When working with Jen Hadfield, he swapped two of her poems, including “Lichen”, with one of his long poems. “She gathers photographic images of Scotland’s nature to give her an imaginary life and internal motion,” Mousa writes. “Her poems centre around 'Lichen', which listens to an isolated person and gulls which are considered part of the furniture of Scotland’s cities.”
His longer poem translated by Hadfield is the intensely moving "Born to Die", which is “about a dead baby who send messages to God.” It includes the lines:
Tell him, Baghdad plucks its people like grey hairs from its streets
and that all of a sudden,
like a family throwing its possessions into a couple of hastily packed bags,
Iraq doesn’t know where it’s going.
Reel Festivals commissioned Alastair Cook and Marc Neys to each make a video of this poem for Reel Iraq 2013, using footage shot in Iraq by Ryan Van Winkle. In the first video Zaher Mousa reads his poem in Arabic; in the second Jen Hadfield reads her English version. The videos are posted at Moving Poems.
Other powerful poems by Zaher Mousa include "The Iraqi Elements" and "The House and the Family".
Ghareeb Iskander
From Ghareeb Iskander we have "Gilgamesh's Snake" and "Three Poems"- both rendered into English by John Glenday - and "On Whitman" in a version by Jen Hadfield. This video shows Iskander and Glenday reading together at the Rich Mix in London in March 2013. Glenday said: "I love the way that he uses the ancient legends, the legend of Gilgamesh, a four-and-a-half-thousand-year-old story, to talk about the way Baghdad is today, it's very moving." The two poets read in Arabic and English "Gilgamesh's Snake", a poem in three acts: Song, Gilgamesh and Conclusion. Sabreen Kadhim's "Water My Heart with a Jonquil", translated by Krystelle Bamford, is suffused with spirituality, tenderness and everyday details as a woman yearns for her love amidst uncertainty. the poem ends:
So, has the wick blackened to its end
or was it simply never lit?
Are you with me? Are you with me?
Don't you dare ask me back...I'm here
clutching my match in the darkness.
In a few cases there are footnotes to poems.

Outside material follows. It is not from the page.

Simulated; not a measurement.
{"series": "Adatoms on W(110) with Pd in a quarter of its top layer", "what_changes": "the adatom", "about": "These values are gathered from the members' own records, and the series may have further members that aren't given here. A pair of members is compared in the methods that have both. The methods disagree on it if two put it in opposite orders, each by more than any stated margin, and it's otherwise too close to tell if one is within that margin. Signs are counted likewise. A percentage is null where the mean size is within the margin. Agreement between methods doesn't show that they're right.", "quantities": [{"quantity": "barrier for hopping, in the easiest direction, in eV", "methods_and_checks": ["Plane-wave PAW in the DFT code. Sites and paths were searched on a learned potential that was corrected to each member's first method, and were converged in every semilocal one, while any hybrid's values are single points. A barrier for hopping is the highest saddle on the lowest route that was found from the adatom's lowest site to a copy of it, less that site's energy. On flat faces, mostly of metals, r²SCAN+rVV10's barriers have a median error of 28% against 84 measurements, which misses our mark of 20%. No strained, capped, alloyed or partly covered metal was among them."], "members": [{"member": "Cu", "r²SCAN+rVV10": 0.456, "PBEsol": 0.477, "RPBE": 0.442}, {"member": "Mo", "r²SCAN+rVV10": 1.295, "PBEsol": 1.317, "RPBE": 1.344}, {"member": "Ru", "note": "Its own record lists a doubt.", "r²SCAN+rVV10": 1.488, "PBEsol": 1.464, "RPBE": 1.472}, {"member": "W", "r²SCAN+rVV10": 1.441, "PBEsol": 1.447, "RPBE": 1.501}], "agreement": {"margin": 0.02, "all methods": {"on_each_member's_sign": {"agree": 4, "disagree": 0}, "on_each_pair's_order": {"agree": 5, "disagree": 1}}, "PBEsol against r²SCAN+rVV10": {"on_each_member's_sign": {"agree": 4, "disagree": 0}, "on_each_pair's_order": {"agree": 5, "disagree": 0, "too_close_to_tell": 1}, "mean_difference": 0.00625, "mean_absolute_difference_as_percent_of_the_mean_size": 1.6, "mean_absolute_difference_in_changes_between_members_as_percent_of_their_mean_size": 4.7}, "RPBE against r²SCAN+rVV10": {"on_each_member's_sign": {"agree": 4, "disagree": 0}, "on_each_pair's_order": {"agree": 5, "disagree": 1}, "mean_difference": 0.0197, "mean_absolute_difference_as_percent_of_the_mean_size": 3.0, "mean_absolute_difference_in_changes_between_members_as_percent_of_their_mean_size": 9.0}}}, {"quantity": "barrier for exchange with a surface atom, in eV", "methods_and_checks": ["Plane-wave PAW in the DFT code. Sites and paths were searched on a learned potential that was corrected to each member's first method, and were converged in every semilocal one, while any hybrid's values are single points. In an exchange the adatom takes a surface atom's place, and that atom becomes the adatom. On flat faces, mostly of metals, r²SCAN+rVV10's barriers have a median error of 28% against 84 measurements, which misses our mark of 20%. No strained, capped, alloyed or partly covered metal was among them."], "members": [{"member": "Cu", "r²SCAN+rVV10": 0.611, "PBEsol": 0.648, "RPBE": 0.483}, {"member": "Mo", "r²SCAN+rVV10": 1.05, "PBEsol": 1.028, "RPBE": 0.891}, {"member": "Ru", "note": "Its own record lists a doubt.", "r²SCAN+rVV10": 1.525, "PBEsol": 1.646, "RPBE": 1.304}, {"member": "W", "r²SCAN+rVV10": 0.982, "PBEsol": 0.96, "RPBE": 0.84}], "agreement": {"margin": 0.02, "all methods": {"on_each_member's_sign": {"agree": 4, "disagree": 0}, "on_each_pair's_order": {"agree": 6, "disagree": 0}}, "PBEsol against r²SCAN+rVV10": {"on_each_member's_sign": {"agree": 4, "disagree": 0}, "on_each_pair's_order": {"agree": 6, "disagree": 0}, "mean_difference": 0.0285, "mean_absolute_difference_as_percent_of_the_mean_size": 4.8, "mean_absolute_difference_in_changes_between_members_as_percent_of_their_mean_size": 17.4}, "RPBE against r²SCAN+rVV10": {"on_each_member's_sign": {"agree": 4, "disagree": 0}, "on_each_pair's_order": {"agree": 6, "disagree": 0}, "mean_difference": -0.162, "mean_absolute_difference_as_percent_of_the_mean_size": 15.6, "mean_absolute_difference_in_changes_between_members_as_percent_of_their_mean_size": 10.5}}}, {"quantity": "adsorption energy, in eV", "methods_and_checks": ["Plane-wave PAW in the DFT code. Sites and paths were searched on a learned potential that was corrected to each member's first method, and were converged in every semilocal one, while any hybrid's values are single points. An adsorption energy is from the clean slab and the free atom, and is negative where the atom binds. Against 26 measured adsorption energies of metal atoms, nearly all on metals, r²SCAN+rVV10's median error is 26% (0.53 eV; always guessing the measured median gives 15%), and it binds too strongly in 21. That misses our mark of 10%."], "members": [{"member": "Cu", "r²SCAN+rVV10": -3.899, "PBEsol": -3.857, "RPBE": -3.054}, {"member": "Mo", "r²SCAN+rVV10": -5.107, "PBEsol": -6.141, "RPBE": -4.926}, {"member": "Ru", "note": "Its own record lists a doubt.", "r²SCAN+rVV10": -6.558, "PBEsol": -7.487, "RPBE": -6.082}, {"member": "W", "r²SCAN+rVV10": -6.734, "PBEsol": -7.541, "RPBE": -6.302}], "agreement": {"margin": 0.02, "all methods": {"on_each_member's_sign": {"agree": 4, "disagree": 0}, "on_each_pair's_order": {"agree": 6, "disagree": 0}}, "PBEsol against r²SCAN+rVV10": {"on_each_member's_sign": {"agree": 4, "disagree": 0}, "on_each_pair's_order": {"agree": 6, "disagree": 0}, "mean_difference": -0.682, "mean_absolute_difference_as_percent_of_the_mean_size": 12.6, "mean_absolute_difference_in_changes_between_members_as_percent_of_their_mean_size": 33.6}, "RPBE against r²SCAN+rVV10": {"on_each_member's_sign": {"agree": 4, "disagree": 0}, "on_each_pair's_order": {"agree": 6, "disagree": 0}, "mean_difference": 0.484, "mean_absolute_difference_as_percent_of_the_mean_size": 8.7, "mean_absolute_difference_in_changes_between_members_as_percent_of_their_mean_size": 20.4}}}]}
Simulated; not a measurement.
{"material": "amorphous Al₆₄Sr₂₂Hf₇Si₇ oxide", "nominal_atomic_percent": {"Al": 26.02, "Hf": 2.85, "O": 59.35, "Si": 2.85, "Sr": 8.94}, "how_its_cells_were_made": "The learned potential PET-MAD-S 1.6 cooled 6 melts of about 100 atoms (starting temperature 3500 to 4000 K) at 76 to 88 K/ps, with its pressure corrected to DFT's, to 45% of their starting temperature, and then to 300 K in a few ps. VASP, in r²SCAN+rVV10 without spin, then relaxed each glass's atoms and volume at 0 K. Springs kept the hot anions from pairing. So fast a quench leaves more disorder than a real glass has, and the composition may really crystallise or unmix.", "cell": "Number 6 of 6. One cell's values scatter about the glass's.", "atoms_in_the_cell": {"Al": 26, "Hf": 3, "O": 60, "Si": 3, "Sr": 9}, "structure": {"method": "A learned potential's quench, last relaxed in r²SCAN+rVV10 by our DFT code.", "cubic_cell_side_angstrom": 11.003, "positions_angstrom": {"Al": [[0.46, 6.66, 8.7], [10.17, 8.58, 6.26], [2.17, 3.25, 9.81], [3.47, 7.42, 4.02], [5.21, 2.61, 7.02], [4.62, 9.31, 0.46], [9.22, 1.77, 10.51], [0.94, 1.14, 4.26], [6.83, 10.98, 10.42], [9.06, 9.54, 8.85], [4.69, 4.62, 9.25], [1.09, 0.62, 10.05], [5.71, 7.27, 2.32], [7.1, 0.43, 7.48], [2.24, 7.94, 6.51], [10.27, 4.25, 10.02], [3.62, 10.68, 3.31], [1.77, 10.04, 1.68], [3.48, 4.95, 3.15], [0.08, 8.72, 0.1], [3.72, 7.53, 8.7], [7.45, 3.62, 8.56], [2.4, 1.52, 7.33], [4.92, 2.73, 4.07], [6.88, 4.89, 2.63], [7.75, 7.37, 4.49]], "Hf": [[4.07, 10.49, 8.5], [9.5, 5.53, 6.74], [0.92, 3.38, 1.47]], "O": [[4.48, 4.12, 7.54], [5.91, 2.8, 5.47], [6.47, 6.03, 1.39], [9.31, 5.51, 10.83], [3.26, 6.82, 5.65], [1.8, 1.93, 0.01], [10.21, 2.93, 0.4], [7.79, 4.75, 7.26], [6.4, 9.51, 0.32], [1.79, 10.97, 3.21], [7.85, 1.06, 0.32], [10.47, 4.21, 5.71], [3.6, 3.88, 4.51], [9.49, 9.12, 10.52], [0.79, 8.59, 1.76], [3.85, 3.36, 10.06], [4.13, 1.23, 7.25], [9.33, 7.02, 5.33], [8.51, 4.41, 2.13], [9.19, 9.38, 4.84], [1.69, 2.88, 8.16], [1.07, 4.43, 10.49], [3.55, 10.4, 1.47], [4.76, 6.26, 3.48], [5.93, 10.04, 7.41], [10.45, 0.87, 9.63], [7.78, 8.37, 8.34], [2.15, 0.31, 8.63], [9.24, 7.08, 1.99], [7.32, 5.64, 4.19], [4.39, 7.88, 1.38], [6.64, 2.1, 7.96], [1.1, 10.24, 0.07], [3.87, 8.95, 9.89], [3.3, 8.96, 7.46], [6.4, 4.49, 9.61], [10.36, 0.75, 4.93], [10.03, 9.91, 7.46], [5.15, 0.36, 10.0], [8.15, 0.59, 6.13], [5.4, 7.42, 8.04], [3.69, 9.11, 4.0], [6.77, 7.86, 5.91], [0.83, 8.39, 5.63], [3.96, 6.12, 9.73], [2.06, 6.82, 7.94], [5.7, 3.58, 2.73], [10.29, 7.32, 7.59], [8.28, 0.5, 3.44], [4.39, 1.2, 3.44], [2.84, 4.07, 1.76], [2.32, 6.33, 3.19], [1.67, 1.56, 5.79], [7.89, 10.92, 8.97], [6.88, 8.22, 3.2], [0.74, 7.41, 10.22], [10.66, 5.07, 8.45], [0.52, 2.43, 3.14], [10.99, 5.13, 1.93], [8.98, 3.06, 9.23]], "Si": [[9.45, 5.57, 1.46], [8.92, 10.97, 4.8], [6.48, 8.42, 7.37]], "Sr": [[2.43, 6.41, 0.63], [5.57, 5.58, 5.88], [8.33, 9.59, 1.92], [4.56, 2.13, 0.94], [9.11, 2.91, 3.91], [0.1, 7.15, 3.56], [7.16, 6.76, 10.24], [2.0, 4.52, 6.26], [10.31, 1.49, 7.28]]}}, "density": {"method": "The volume that VASP's r²SCAN+rVV10 gave after the learned potential's quench.", "known_error": "It was 4% from the measured density (root mean square) in 45 oxide glasses and dense films.", "g_per_cm3": 3.83}, "thermal_conductivity": {"method": "Calculated by the harmonic theory of Allen and Feldman, in r²SCAN+rVV10 without spin, by our plane-wave PAW DFT code. That relaxed the cell's atoms again at its volume, to 0.003 eV/Å, and found its force constants by perturbation theory, at 500 eV and Γ. They were interpolated to 4×4×4 wavevectors, with the long-ranged forces of the Born charges. A mode's diffusivity sums its couplings to the others by the heat flux, and we gave that sum's delta function a Gaussian's standard deviation of 1.3 meV, which is four spacings of the lower half of the modes. The modes have Bose–Einstein statistics, and the structure is frozen at every temperature. Anharmonicity, the long free paths of sound waves, any electrons' heat and a film's interfaces are left out.", "known_error": "It usually reads low, and it failed its check on films. For about 55 bulk oxide glasses at room temperature, it gave a median 0.8 of the measured value, and 0.65 to 1.1 for eight in ten. About a quarter of those were measured as diffusivities, which we multiplied by our own heat capacities. For 19 oxide and nitride films the median was 0.8 too, but that range was 0.5 to 1.6, and it predicted the changes between one laboratory's films no better than assuming none. In–Zn and In–Ga–Zn oxides read 0.45 to 0.75, and no oxide of Hf or Zr could be checked. Other temperatures are nearly unchecked, and the cold values can be much lower still, as Si₃N₄'s was at 100 K.", "at_300_k_w_per_m_k": 0.857, "along_x_y_and_z_at_300_k_w_per_m_k": [0.915, 0.812, 0.845], "by_temperature_w_per_m_k": {"100 K": 0.414, "150 K": 0.582, "200 K": 0.703, "250 K": 0.792, "300 K": 0.857, "400 K": 0.943, "500 K": 0.993, "600 K": 1.02}}, "dielectric_response": {"method": "Perturbation theory in r²SCAN+rVV10 by our DFT code, on a shifted 2×2×2 mesh, with the ions' part from the harmonic modes at Γ. One soft mode can dominate that part in a cell.", "known_error": "These weren't themselves checked against measurements. In 356 oxide cells both constants were a median 2% above those of a method in VASP, whose static constant erred by about 25% against measured oxides. That one was 1.6 to 1.8 times too high for five of nine films with much La or Zr, and only 0.4 to 0.6 of the four highest measured constants, those of Nb₂O₅, SrTa₂O₆, LaLuO₃ and a bismuth borate.", "electronic_dielectric_constant": 2.83, "static_dielectric_constant": 9.73, "mean_born_charges_e": {"Al": 2.63, "Hf": 4.19, "O": -1.87, "Si": 3.05, "Sr": 2.46}}, "run_times": ["r²SCAN+rVV10 relaxation, perturbation theory with a field and Allen–Feldman sums in our DFT code (101 atoms): 439 s on 16 vCPUs (AMD EPYC)."]}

In her translation of Krystelle Bamford’s “My Mama, Baba Yaga” Sabreen Kadhim transliterates into Arabic, and explains in footnotes, "Baba Yaga" and two words associated with Christmas decorations: “tinsel” and “festoon”.
With their strong links to Scotland, the UK writers sometimes used Scots words in their own poetry or their translations of the Iraqi poet. In his arresting rendering of Awezan Nouri Hakeem’s Kurdish poem “He's not Like Me” John Glenday uses the Scots word “guddle”:
He's hard as a pebble when he hurls himself at me
to guddle meaning from the pool of my dreams
and inspiration from the shingles of the sea.
and also uses the word “swithering":
He's the swithering wave; he wants to flail his arms and swim through Time;
drag me behind him towards whatever fate I've earned;
grant me a fine death.
Jen Hadfield uses Scots words in her poems; "bigging" meaning building, "smoored" meaning smothered in her poem "The Session".
The experience of reading the poems and their renderings in This Room is Waiting will vary from reader to reader, depending on among other things their fluency and depth of knowledge of the three languages and their particular sensibility and wider cultural background.
It is a testament to the success of this first Reel Festivals experiment in Iraqi-UK poetry collaboration that that a second round of workshops, with a different set of poets, was held recently held in Shaqlawa, as reported by Nia Davies on Literature across Frontiers. S (Steven) J Fowler also wrote this blogpost about the event. The four UK poets are Nia Davies, Kei Miller, Vicki Feaver and SJ Fowler. The counterpart Iraqi poets are Ahmad Abdul Hussein, Zhwen Shalai, Ali Wajeeh, and Mariem Maythem Qasem Al-Attar.